Supplied passage =

· · ·

CHS: Well, can you tell me about the people you have represented in that part of the city? Way north, that’s super north! It’s like in Canada.
Farrell: North of the Ship Canal, what is it? It is, it’s almost Canada. Okay, so Northeast Seattle is, basically, I have the athletic portion of the U-Dub, not the academics. So that’s very important. I have football and baseball and all the other programs. And then, it goes all the way up to 145th, including all the way out west to Aurora. So there’s Northgate. It’s a really diverse district in that it has some very, very rich parts of town like Laurelhurst and Windermere, and then, some real pockets of poverty in the far north end. I actually grew up there. I was born in very glamorous Lake City.
CHS: I have friends in Lake City. Lake City’s more of my people than Windermere.
Farrell: I’ve lived in and out of that part of town my whole life. I have lived on Capitol Hill as well. And the real issues that people are facing in the north end are not unlike what people are facing in the rest of the city around affordability, as an example, and it comes, I think, in three different flavors.

· · ·

What you need to do = In the interview about Northeast Seattle, which street does Farrell say the district reaches on its way north?

· · ·

Calculated properties

When CuTi15O32 [C2/m] is calculated with r2SCANh, the density is 4.35 g/cm³ and the energy above competing phases is 57 meV/atom.
When the (110) face of NiCuBe2 [Fm-3m] is calculated with the study of adsorption in HSE06+D4 (starting from r2SCAN's structures), the adsorption energy of H by HSE06+D4 is -0.75 eV, the adsorption energy of CH3 by HSE06+D4 is 0.17 eV and the adsorption energy of H less that of CH3 by HSE06+D4 is -0.91 eV.
We ran r²SCAN on NaLa3GeS3 [I4132] and found that its formation energy is -1.93 eV/atom.
When RbWO3 [Fd-3m] is calculated with r2SCAN+rVV10, the magnetic moment is 0.20 μB/atom.
We ran HSE06 on molybdic anhydride (MoO3) [I41/a] and found that its theoretical least direct gap is 2.65 eV. In experiments on MoO3 (orthorhombic alpha-MoO3, Pnma), the smallest direct gap is 3.2 eV (nanostructure, diffuse reflectance spectroscopy).
We ran r²SCAN on the (10-10) face of PtSn4 [P3121] and found that its surface energy is 0.52 J/m2.
When YNi4Zn [Cmmm] is calculated with r²SCAN, the density is 7.86 g/cm³, the energy above competing phases is -7 meV/atom, the cohesive energy is 4.39 eV/atom and the states at Fermi level is 0.68 per eV per atom.
We ran the study of adsorption in HSE06 (starting from r2SCAN's structures) on the (010) face of zinc molybdenum oxide (ZnMoO4) [P2/c] (slab: large) and found that its adsorption energy of OH by HSE06 is 2.50 eV.
We ran HSE06 on ordered K6Mg0.75Hg0.25I8 [Pm-3m] and found that its theoretical band gap is 2.97 eV.
We ran r²SCAN on the (010) surface of LaBiAl2O6 [Cmc21] and found that its surface energy is 1.33 J/m2.
When ZnIn2Ga4SnN8 [P-4] is calculated with r²SCAN, the shear modulus is 82 GPa and the Young's modulus is 211 GPa.
We ran HSE06 on V12O13 [P-1] and found that its density is 5.40 g/cm³ and its energy above competing phases is 20 meV/atom.
We ran r²SCAN on erbium oxyselenide (Er2O2Se) [P-3m1] and found that its density is 8.91 g/cm³ and its energy above competing phases is -87 meV/atom.
When the (201) face of ordered RbCuTe0.5S0.5 [P21/m] is calculated with r²SCAN, the surface energy is 0.18 J/m2.
When NaYb2HfTa7C9 [R3m] (no spin) is calculated with r²SCAN, the formation energy is -0.63 eV/atom.
We ran the RPA on the rivals' mixture (on r2SCAN's orbitals) on TiCuAg2 [P4/nmm] and found that its energy above the rivals' mixture by the RPA is 23 meV per atom.
We ran r²SCAN on the (010) face of La2MnHfO6 [P21/c] (remark: on (010), next to La and O) and found that its barrier to splitting gaseous H2 in r2SCAN is 0.38 eV and its transition-state energy for splitting H2 in r2SCAN is 0.38 eV.
When the (114) face of Sc5Hf2Ta3Os10 [I4/mmm] is calculated with PBEsol, the surface energy is 3.21 J/m2.
We ran r2SCAN+rVV10 on SrLu2Hf4S12 [C2/m] (element: S) and found that its energy of a vacancy of S in a face is 4.53 eV.
When Zn16TlGe8Si8As31 [P1] is calculated with r2SCANh, the theoretical band gap is 0.56 eV.
When CsCl-type potassium iodide is calculated with r2SCAN+rVV10, the formation energy is -1.65 eV/atom. Experimentally, KI (Fm-3m) has a formation enthalpy of -327.7 kJ/mol (298 K, thermochemical tables).
When CsAl5Sb4Te2 [I-4m2] is calculated with HSE06, the theoretical band gap is 1.73 eV.
When a neutral V_N center in LiNi15Th16N32 [I4/m] is calculated with r²SCAN, the change of the net moment by a vacancy is 0.00 μB.
When Sr2Pd3H9 [P4/mmm] is calculated with r²SCAN, the volume is 10.8 Å³/atom.
When wurtzite cadmium monoxide [P63mc] is calculated with r²SCAN, the shear modulus is 15 GPa and the Young's modulus is 44 GPa.
When MgAl2HfN4 [R-3m] is calculated with HSE06, the theoretical band gap is 2.90 eV.
When Ni6P2S [P-62m] is calculated with r2SCAN+rVV10, the magnetic moment is 0.00 μB/atom.
When Zr16Ge16Sb5As2Te9 [P2] is calculated with r²SCAN, the volume is 21.3 Å³/atom.
We ran r²SCAN on Ga7TcSi8O28 [P1] and found that its volume is 10.9 Å³/atom.
We ran r²SCAN on Li3Y7Ge2S8 [P1] and found that its shear modulus is 40 GPa and its Young's modulus is 98 GPa.
We ran r2SCAN+rVV10 on LiCu2TaS4 [P-42m] and found that its shear modulus is 16 GPa and its Young's modulus is 40 GPa.
We ran r²SCAN on AlTaO4 [C2/m] (remark: without LO-TO splitting) and found that its highest zone-center phonon is 954 cm-1.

Computed values

Task: estimate the DFT (r2SCAN) result for Ti2Cu3P4 (space group Pm).
Answer: mean atomic volume 15.2 Å³/atom

Task: estimate the DFT (r2SCAN) result for NiRhGaGe (space group R3).
Answer: mass density 9.45 g/cc, E_coh 4.66 eV atom⁻¹ and electronic density of states at the Fermi level N(EF) 0.218 per eV per atom

Task: estimate the RPBE result for the RhIrP(111) surface (space group F-43m).
Answer: RPBE energy barrier for dissociative chemisorption of H2(g) 0.11 eV, RPBE transition-state energy for H2 dissociation 0.11 eV and dissociative chemisorption energy of H2 with fragments on neighbouring sites at the RPBE level -0.20 eV

Q: What does DFT (r2SCAN) give for BaAuSn (space group Imm2)?
A: The E_f is -0.81 eV atom⁻¹.

Q: What does DFT (PBEsol) give for the cation-first AlGaP2-on-Ga2PAs heterojunction at a strain of +0%?
A: The magnitude of the barrier strain is 1.74 %.

Task: estimate the PBE hop and exchange barriers with kinetic Monte Carlo result for Ag on Ag(100), at 330 K and 2 ML/s.
Answer: fraction of atoms that exchange places with seed atoms 0.0 %

Q: What does DD-RSH-CAM with spin-orbit coupling give for BiSCl (space group Pnma)?
A: The calculated smallest vertical gap relative to the band gap Eg, both from DD-RSH-CAM is 0.14 eV.

Task: estimate the r²SCAN+rVV10 result for ZrTe3 (space group P21/m).
Answer: interlayer sliding barrier 2.27 meV Å⁻² and interlayer sliding barrier (at the harder gap if there are two) 2.27 meV Å⁻²

Task: estimate the DFT (r2SCAN) result for the AgS(100) surface (space group Fm-3m).
Answer: surface energy γ 0.37 J/m²

Task: estimate the DFT-LDA result for ErNiBi (space group F-43m).
Answer: mass density 11.72 g/cc

Q: What does VASP (PBEsol with hybrid band edges) give for AlN with 3% GaN, doped with 10^16.2 cm⁻³ Mg and 10^19 cm⁻³ In, grown at 1100 °C with anion share 1?
A: The acceptor level above the valence band maximum is 1.20 eV.

Task: estimate the VASP (PBEsol) result for WS2 doped with carbon to 10^15.6 atoms/cm³ and grown at a temperature of 900 °C (anion share 1).
Answer: base-10 logarithm of the hole concentration per cm³ 10.43 and supersaturation expressed as a chemical potential difference 0.903 eV

Q: What does our DFT code (PBE) give for the NbC/AlN/GaN structure under −2% strain with a 13-monolayer AlN barrier and In in channel plane 5 (remark: planes in order from the GaN)?
A: The ns is 22.1 10¹²/cm², the mean barrier height ⟨ΦB⟩ is 2.06 eV, the minimum nitride-plane buckling Δz_min is 0.60 Å, the electron gas depth is 10.3 Å and the subband splitting energy is 0.958 eV.

Task: estimate the DFT (r2SCAN) result for PbMg(BO3)2 (space group R-3).
Answer: electron effective mass 0.95 mₑ

Q: What does DFT (r2SCAN) give for EuRh2As2 (space group I4/mmm)?
A: The maximum on-site magnetic moment is 6.87 μB, the magnetisation μ0M is 0.00 T, the magnitude of the spin polarisation P at the Fermi energy is 0.0 % and the energy gain of the FM state over the most stable alternative spin configuration is -24 meV per magnetic atom.

Task: estimate the DFT (r2SCAN) result for MgTiN2 (space group R-3m).
Answer: high-frequency dielectric constant ε∞ (r2SCAN) 9.98

Q: What does PBE phonon scattering with HSE06-matched bands in an energy-diffusion equation give for a 0.68-µm-thick AlInP2 layer doped at 1 × 10¹⁵ cm⁻³?
A: The electron drift velocity vd at breakdown is 0.598 10⁷ cm/s.

Q: What does an optimally tuned hybrid (PBE-based, with a spin-orbit correction) give for K2HfO3 (space group Pnma)?
A: The min. direct gap minus Eg (optimally tuned hybrid DFT) is 0.00 eV.

Task: estimate the DFT (r2SCAN) result for BaFe2Al9H2 (space group Cmmm).
Answer: magnetic moment 0.00 μB/atom

Task: estimate the PBEsol, with faces that a learned potential relaxed and DFT didn't result for PbPtS2 (space group P4bm).
Answer: formation energy of a 5 nm nanoparticle from MLIP-relaxed slabs (no DFT relaxation) -0.299 eV atom⁻¹

Q: What does our DFT code (PBEsol) give for Al2O3: the α-Al2O3(0001) surface with 2 Cl and 2 H added, and 1 O removed, structure ce1a24?
A: The E − E_start is -0.78 eV.

Task: estimate the r²SCAN+D4 result for the ThSbCl(001) surface (space group P4/nmm).
Answer: electron work function 4.81 eV

Q: What does DFT (r2SCAN) give for CuSe (space group F-43m)?
A: The energy above the convex hull of competing phases is 15 meV/atom and the electronic density of states at the Fermi level N(EF) is 0.81 per eV per atom.

Q: What does DFT (r2SCAN) give for YWO4Br (space group C2/m)?
A: The high-frequency dielectric constant ε∞ (r2SCAN) is 3.58.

· · ·

Completed exercise = 145th